A decapitated body daubed with Arabic writing was found at a US-owned factory in southeast France yesterday after an assailant rammed a delivery van into gas containers at the site, triggering an explosion.

A source close to the investigation said the victim was the boss of the suspect, a delivery man. The two had gone to the company to make a delivery but the assailant killed and beheaded his 50-year-old manager before entering the secured site in the vehicle.

The attacker was injured in the blast and arrested on the site. His wife was later taken into custody and authorities were questioning at least one other suspected accomplice. Speaking from a European Union summit in Brussels, French President Francois Hollande described it as a terrorist attack and said all measures would be taken to stop any future strikes on a country still reeling from Islamist assaults in January.

Referring to a separate gun attack at a hotel in Tunisia which killed 37 people and a suicide attack in Kuwait that killed 25, Hollande called for nations to work together to combat security threats.

Terrorism is our common enemy

“There is no other link other than to say that terrorism is our common enemy,” he told reporters on his return to Paris.

Interior Minister Bernard Cazeneuve named the suspect as Yassin Sahli. He said Sahli did not have a criminal record but had been under surveillance from 2006 to 2008 on suspicion of having become radicalised by Islamist associates.

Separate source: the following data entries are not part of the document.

Si 7.545 4.098 6
Si 2.169 5.822 6.018
Si 0.262 7.532 6
Si 5.248 9.255 6.018
Si 1.502 1.751 6.596
Si 4.58 5.184 6.596
Si 7.659 8.617 6.596
Si 7.383 1.099 7.139
Mo 5.476 2.832 7.148
Si 0.1 4.532 7.139
Mo 8.555 6.265 7.148
Si 3.179 7.965 7.139
Mo 1.273 9.699 7.148
Mo 9.818 0.487 7.717
Mo 2.536 3.92 7.717
Mo 5.614 7.354 7.717
Si 3.408 1.566 8.296
Mo 8.417 3.292 8.287
Si 6.487 4.999 8.296
Mo 1.134 6.726 8.287
Si -0.796 8.433 8.296
Mo 4.213 10.159 8.287
Si 0.491 2.657 8.839
Si 3.57 6.09 8.839
Si 6.649 9.524 8.839
Si 1.397 0.369 9.37
Si 6.364 2.107 9.437
Si 4.463 3.809 9.375
Si 9.412 5.532 9.422
Si 7.547 7.244 9.379
Si 2.17 8.965 9.405
Si 8.778 1.496 10.102
Si 1.462 4.911 10.105
Si 4.578 8.332 10.064
Mo 2.319 2.552 10.509
Mo 5.434 5.986 10.468
Mo 8.501 9.438 10.493
Si 4.294 0.828 10.562
Si 7.349 4.245 10.619
Si 0.071 7.701 10.586
Mo 6.726 0.161 11.167
Mo 2.505 7.053 11.156
Mo 9.753 3.596 11.304
Mo 5.234 3.063 11.612
Mo 8.333 6.511 11.637
Mo 1.113 9.852 11.579
Si 3.351 4.711 11.833
Si 6.469 8.151 11.836
Si 0.464 1.196 11.884
Si 3.505 9.249 12.206
Si 0.375 5.893 12.26
Si 7.508 2.345 12.379
Si 3.325 1.6 12.792
Si 6.282 5.181 12.825
Si 4.53 6.847 12.813
Si 9.381 8.66 12.824
Si 8.779 0.185 12.884
Si 1.637 3.355 12.957
Mo 9.66 2.55 13.511

A slab (Mo19Si42), relaxed in rev-vdW-DF2 with the first 27 atoms held:
61
Lattice="10.3614 0 0 -1.1248 10.3002 0 0 0 22.5" pbc="T T F"
Si 4.466 0.665 6
Si 9.451 2.389 6.018
Si 7.545 4.098 6
Si 2.169 5.822 6.018
Si 0.262 7.532 6
Si 5.248 9.255 6.018
Si 1.502 1.751 6.596
Si 4.58 5.184 6.596
Si 7.659 8.617 6.596
Si 7.383 1.099 7.139
Mo 5.476 2.832 7.148
Si 0.1 4.532 7.139
Mo 8.555 6.265 7.148
Si 3.179 7.965 7.139
Mo 1.273 9.699 7.148
Mo 9.818 0.487 7.717
Mo 2.536 3.92 7.717
Mo 5.614 7.354 7.717
Si 3.408 1.566 8.296
Mo 8.417 3.292 8.287
Si 6.487 4.999 8.296
Mo 1.134 6.726 8.287
Si -0.796 8.433 8.296
Mo 4.213 10.159 8.287
Si 0.491 2.657 8.839
Si 3.57 6.09 8.839
Si 6.649 9.524 8.839
Si 1.381 0.376 9.378
Si 6.364 2.104 9.399
Si 4.467 3.816 9.387
Si 9.475 5.507 9.406
Si 7.57 7.215 9.356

The attack happened at an industrial zone near Saint-Quentin Fallavier to the south of Lyon.

Sources close to the investigation said Sahli was a 35-year-old professional driver who lived in the Lyon suburbs.

Europe 1 radio interviewed a woman they identified as his wife.

“In the morning he left for work and didn’t come home between noon and 2:00, I was waiting for him,” she told Europe 1 radio, saying she and her family of three children lived normal lives as Muslims. “My heart is about to give out.”

French BFMTV television filming outside Sahli’s apartment showed pictures of police leading out a woman, her head covered by a blanket, into a waiting car.